Nevertheless, Meron is only the tip of the iceberg. A short tour of the abandoned northern settlements provides a bigger picture. Rows of damaged houses, hundreds of burned vehicles, and communities that will take years to rebuild.

And if that’s true of the yishuvim, all the more so of the military outposts.

“There’s not a single outpost in the entire sector that hasn’t sustained damage,” say soldiers who have been at the front for seven bloody months. “We’re talking about critical systems completely destroyed, buildings, infrastructure, cameras and radar systems. The signs of war are everywhere. We feel like sitting ducks. You hear the hum of a drone, count to three for the explosion and silently pray that it won’t hit you or your friends. Escaped from one? Five minutes later, there’s another UAV, or an anti-tank missile, or a mortar shell or some other weapon. Hundreds of wounded, dozens of dead — they’re just mowing us down here.”

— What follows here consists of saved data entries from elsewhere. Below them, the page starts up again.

First-principles data

We ran SevenNet-l3i5 (machine-learned potential) on CsNa2F3 (Immm) and found that its V/N is 18 Å^3/atom. We ran PET-OMAD-S (machine-learned potential) on D019 Ti3Al and found that its V/N is 16 Å^3/atom. In the lab, it shows a volume of 16.72 Å³/atom (300 K, diffraction). When Y6Mg3ZnGa2 (Cm) is calculated with SevenNet-l3i5 (machine-learned potential), the V/N is 25 Å^3/atom. When RuCoGa2 (Fm-3m) is calculated with LDA, the V/N is 12 Å^3/atom. We ran PBEsol on Ni4Zn (I4/m) and found that its V/N is 11 Å^3/atom. When Li2PbS2Se (Cmc21) is calculated with HSE06, the V/N is 24 Å^3/atom. We ran PET-OMat-S (machine-learned potential) on TaWMo4 (Cmmm) and found that its V/N is 16 Å^3/atom. When ordered MgS0.5Te0.5 (I-42d) is calculated with PBEsol, the V/N is 27 Å^3/atom. We ran r²SCAN on Ag8Cu (P-1) and found that its V/N is 17 Å^3/atom. We ran PET-OMat-S (machine-learned potential) on Fe5CoPd4 (Pmmm) and found that its V/N is 13 Å^3/atom. We ran PBEsol on scheelite-type CaMoO4 (I41/a) and found that its V/N is 13 Å^3/atom. In the lab, it shows a volume of 12.98 Å³/atom (diffraction). When Zr4NiCu (I422) is calculated with MACE-MPA-0 (machine-learned potential), the V/N is 19 Å^3/atom.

First-principles data

- FeCoNi3 (space group P4/mmm): r²SCAN B_0 212 GPa
- Nb6Co7 μ phase: GGA-PBEsol B_0 237 GPa
- double perovskite Ba2YSbO6: r²SCAN B_0 144 GPa
- PaMoO5 (space group C2/c, monoclinic): r²SCAN B_0 196 GPa
- LaSeF (space group P6_3/mmc, hexagonal): r²SCAN B_0 85 GPa
- Zr26IrP27 (space group Fm-3m, cubic): r²SCAN B_0 142 GPa
- ScSi (space group Pnma): r²SCAN B_0 107 GPa
- La7LuInAl7O24 (space group P1, triclinic): r²SCAN B_0 193 GPa
- Y2Pt4Ga3 (space group Cmce): r²SCAN B_0 147 GPa
- Mg3Au6In (space group P2_1/m, monoclinic): r²SCAN B_0 100 GPa
- HfTiCN (space group R3m): r²SCAN B_0 264 GPa
- Rh2In (space group Pnma, orthorhombic): r²SCAN B_0 192 GPa
- Mg2AlO2(BO3) (space group Pbam), no spin: r²SCAN B_0 174 GPa
- SmCuGe (space group P6_3/mmc, hexagonal): r²SCAN B_0 93 GPa
- NbIrSi (space group Pnma, orthorhombic): r²SCAN B_0 263 GPa
- LaInS3 (space group Pnma, orthorhombic): r²SCAN B_0 80 GPa
- TaAlB4 (space group P6/mmm, hexagonal): GGA-PBEsol B_0 230 GPa
- Sr2TeS (space group P4/mmm, tetragonal): r²SCAN+rVV10 B_0 43 GPa
- LaSnBi (space group Cmcm): r²SCAN B_0 54 GPa
- L12 Pt3Ga: r²SCAN B_0 240 GPa
- Y12Ni6Ge (space group Im-3, cubic): r²SCAN B_0 60 GPa
- ScCd5 (space group Cmmm, orthorhombic): r²SCAN B_0 65 GPa
- Ni2PdSe2 (space group I4/mmm, tetragonal): r²SCAN B_0 103 GPa
- Sr2Ru3O10 (space group P-1, triclinic): r²SCAN B_0 75 GPa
DFT results

We ran VASP (PBEsol) on CuInSe2 with Li impurities at 10^18 cm⁻³, obtained under growth conditions of T = 600 °C, anion share 0.4 and Cu share 0.8 (remark: a lower limit) and found that its log10 dopant solubility [cm^-3] is 21.50.
We ran diode avalanche simulation with ionisation coefficients from HSE06-matched PBE bands and PBE phonons on a 1.04-µm-thick AlAs layer doped at 5 × 10¹⁵ cm⁻³ and found that its breakdown voltage is 48.4 V.
We ran golden rule with model ε(q) on k·p from HSE with spin-orbit coupling, exact exchange interpolated by composition on GaSb at +0.1% strain and found that its log₁₀ C_eeh (direct) is -30.76 cm⁶/s.
When Sc2Sb (P4/nmm, tetragonal) is calculated with r2SCAN+rVV10 (remark: the magnetic order is undecided), the largest local moment is 0.31 μB, the μ0M is 0.07 T, the spin polarization ratio at the Fermi energy (absolute value) is 11 % and the lowest energy among non-FM spin configurations, referenced to FM is 2 meV per magnetic atom.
DFT results

ScRhCu2 (I4/mmm)
functional: r²SCAN
in-plane ρ0 × λ (⊥ c): 22.19 10⁻¹⁶ Ω m²
ρλ along the c-axis: 14.78 10⁻¹⁶ Ω m²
Computed values

Cs₂ZnS₂ (#72) | HSE06 hybrid DFT | theoretical E_gap 3.66 eV
Co3Si (Fm-3m), no spin | r2SCAN meta-GGA | volume 10.2 Å³/atom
DFT results

compound, symmetry, system, functional, result, measured
WCo₂Ni₂Si₇, R3m, "(0001) biaxial strain, ε = -0.5%", DFT (PBEsol), a-axis length 3.755 Å; cell length c 38.40 Å; D_calc 6.543 g/cm3; nearest-neighbor distance averaged over all atoms 2.308 Å; d_min(W–first shell) 2.327 Å; longest center-to-vertex distance in the W coordination polyhedron 2.739 Å, -
WMoSeSTe₂, P3m1, -, rev-vdW-DF2, a-axis length 3.382 Å; cell length c 26.65 Å; D_calc 8.128 g/cm3; nearest-neighbor distance averaged over all atoms 2.573 Å; d_min(Mo–first shell) 2.442 Å; longest center-to-vertex distance in the Mo coordination polyhedron 2.726 Å, -
27R-SiC, R3m, -, DFT (PBEsol), a-axis length 3.078 Å; cell length c 67.98 Å; D_calc 3.223 g/cm3; nearest-neighbor distance averaged over all atoms 1.884 Å; shortest Si nearest-neighbor distance 1.883 Å, "a = 3.08, c = 68 Å (27R), density = 3.21 g/cm³ (27R)"
GeSi₃C₃Sn, P3m1, under uniaxial strain of -0.5% in the [11̄00] direction, DFT (PBEsol), a-axis length 3.340 Å; D_calc 4.657 g/cm3; nearest-neighbor distance averaged over all atoms 1.962 Å; longest center-to-vertex distance in the Ge coordination polyhedron 2.290 Å, -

As of now, the IDF is responding with relative restraint, but it’s long been understood that only military action can restore quiet to the north as well as the residents to their homes.

One cabinet member told me last week that “anyone who says that residents of the north will be able to return to their homes on September 1 is either lying or misleading the public. It won’t happen by then.”

What will happen? The war cabinet will have to decide. And as long as the fighting in the south has the country’s full attention, the north will continue to burn.